Reputation: 69
I have a RDD of this form:
org.apache.spark.rdd.RDD[(String, Int, Array[String])]
This is the first element of the RDD:
(001, 5, Array(a, b, c))
And I want to split that list on several columns, as it is separated by commas, the expected output would be:
(001, 5, a, b, c)
Any help?
SOLUTION:
I finally resolved the problem: What I did was compose the array in a entire string with: mkstring(",") and then, converted the rdd to dataframe. With that, I was able to split the string in columns with the method withColumns
Upvotes: 1
Views: 1751
Reputation: 13985
If you have something like this,
RDD[(String, Int, List[String])]
In general you should not try to generate an RDD with elements of that List as columns.
The reason being the fact that Scala is a Strictly Typed language and your RDD[T]
needs to be a RDD
of type T
.
Now lets say your RDD only had following two "rows" (elements) with lists of different lengths,
("001", 5, List("a", "b", "c"))
("002", 5, List("a", "b", "c", "d"))
Now as you can see... that the first row will need a RDD[(String, Int, String, String, String)]
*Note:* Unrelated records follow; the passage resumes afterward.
- orthorhombic Ti$_{2}$TaVS$_{8}$ (titanium tantalum vanadium sulfide) (space group Cmm2, No. 35): DFT (PBE) (remark: doubtful: it includes the strain energy of another functional's geometry) formation enthalpy -0.98 eV atom⁻¹
- A15 Nb$_{3}$Si (space group Pm$\bar{3}$n, No. 223), at 2 gigapascals: rSCAN DOS within ~0.2 eV of E$_{F}$ 1.263 states/eV per atom
- rhombohedral BiSbSTe$_{2}$ (space group R3m, No. 160): PBE+D3(BJ) conduction-band effective mass 0.18 m_0
- orthorhombic Ba$_{2}$CdHgS$_{4}$ (barium cadmium mercury sulfide) (space group Pmn2$_{1}$, No. 31): DFT (PBEsol) conduction-band effective mass 0.27 m_0
- tetragonal intermetallic Mo$_{5}$RuAl$_{2}$ (space group P$\bar{4}$m2, No. 115), (110) in-plane biaxial strain of +1.6%: SCAN (remark: doubtful) DOS within ~0.2 eV of E$_{F}$ 0.570 states/eV per atom
- ReNi4 (space group I4/m): DFT (PBE) (remark: doubtful: it includes the strain energy of another functional's geometry) formation enthalpy -0.05 eV atom⁻¹
- gamma-titanium aluminide: PBE+rVV10L lowest q = 0 optical phonon frequency ν$_{opt}$ (minus sign if imaginary) 266.2 cm⁻¹
- WMo (space group Cmmm): DFT (PBE) (remark: without LO-TO splitting) highest Γ-point phonon frequency 242 cm⁻¹
- orthorhombic intermetallic MgAl$_{3}$ (space group Cmmm, No. 65), (001) in-plane biaxial strain of +3%: DFT (PBEsol) (remark: doubtful) E(ε) − E(0) 8.566 meV/atom
- wurtzite zinc telluride (space group P6$_{3}$mc, No. 186): PBEsol+D3 C$_{33}$ 101.1 GPa, C$_{44}$ 17.27 GPa
- tetragonal ZrSi$_{5}$N$_{8}$ (space group I$\bar{4}$, No. 82): GLLB-SC (remark: doubtful) hole eff. mass (directional harmonic avg.) 1.842 m_0
- AuTlSe2 (space group I-4m2): DFT (PBEsol) DOS within ~0.2 eV of E$_{F}$ 0.699 states/eV per atom, mean magnitude of the group velocity on the Fermi surface 4.360 10⁵ m/s
- monoclinic intermetallic Pt$_{2}$NiCd (space group C2/m, No. 12), (010) in-plane biaxial strain of +1%: DFT-LDA cell volume per atom 14.6 Å^3/atom
- tetragonal CdZnO$_{2}$ (cadmium zinc oxide) (space group P$\bar{4}$m2, No. 115): optB88-vdW cell volume per atom 14.4 Å^3/atom
- monoclinic Co$_{3}$Ni$_{2}$Si$_{10}$ (cobalt nickel silicide) (space group C2/m, No. 12), (001) in-plane biaxial strain of +1.2%: MACE-MPA-0 (machine-learned potential) cell volume per atom 13.2 Å^3/atom
- wurtzite cadmium sulphide: DFT (PBEsol) lowest q = 0 optical phonon frequency ν$_{opt}$ (minus sign if imaginary) 41.83 cm⁻¹
- rhombohedral SiGe (space group R$\bar{3}$m, No. 166), under uniaxial strain of +1% in the [0001] direction: Tersoff (force field) cell volume per atom 21.4 Å^3/atom
- trigonal Cd$_{2}$SeTe (space group P3m1, No. 156): DFT (PBEsol) C$_{33}$ 75.59 GPa, C$_{44}$ 11.73 GPa, Voigt-Reuss-Hill Poisson ratio ν$_{VRH}$ 0.361, polycrystalline longitudinal sound velocity 3.355 km/s, transverse acoustic velocity v$_{T}$ in polycrystalline form 1.564 km/s, Debye temperature from elastic wave velocities 166.6 K
- trigonal GeSi$_{14}$C (space group P3m1, No. 156), under uniaxial strain of +0.8% in the [11$\bar{2}$0] direction: DFT (PBEsol) DOS within ~0.4 eV of E$_{F}$ 0.077 states/eV per atom, E(ε) − E(0) 0.478 meV/atom, axial stress under uniaxial loading (tensile positive) 1.081 GPa
- monoclinic Al$_{2}$B$_{3}$N$_{5}$ (space group C2, No. 5): DFT (PBEsol) computed minimum direct band gap 3.670 eV
- φ-AgIn$_{2}$ (space group I4/mcm, No. 140), (100) in-plane biaxial strain of +1.2%: DFT (PBE) cell volume per atom 24.0 Å^3/atom; vs expt.: unstrained AgIn2 (I4/mcm): volume 22.17 Å³/atom (diffraction)
- orthorhombic intermetallic Au$_{2}$AgSn (space group Amm2, No. 38): r2SCAN+D3(BJ) DOS within ~0.2 eV of E$_{F}$ 0.257 states/eV per atom
- trigonal HfTiS$_{4}$ (hafnium titanium sulfide) (space group P$\bar{3}$m1, No. 164), (0001) in-plane biaxial strain of -1%: DFT-LDA E(ε) − E(0) 2.575 meV/atom, mean in-plane stress σ$_{∥}$ (positive = tensile) -1.768 GPa
- monoclinic intermetallic W$_{7}$Mo (space group C2/m, No. 12), (001) in-plane biaxial strain of +0.5%: DFT (PBE) cell volume per atom 16.2 Å^3/atom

but the second will need a RDD[(String, Int, String, String, String, String)]
.
This will result in the generated RDD to think of its type as Any
and you will have an RDD[Any]
. And this Any
type will further restrict you in doing things because of Erasure
at run-time.
But the special case where, you can do this without problem is - if you know that each list has known and same
length (lets say 3 in this case),
val yourRdd = rdd.map({
case (s, i, s1 :: s2 :: s3 :: _) => (s, i, s1, s2, s3)
})
Now... If it is not this special case and your lists can have different unknown sizes... and if even you want to do that... converting a list of unspecified length to tuple is not an easy thing to do. At least, I can not think of any easy way to do that.
And I will advise you to avoid trying to do that without a very very solid reason.
Upvotes: 1
Reputation: 1082
I think you just need to get values from the list one by one and put them into a tuple. Try this
val result = RDD.map(x => (x._1, x._2, x._3(0), x._3(1), x._3(2)))
Upvotes: 1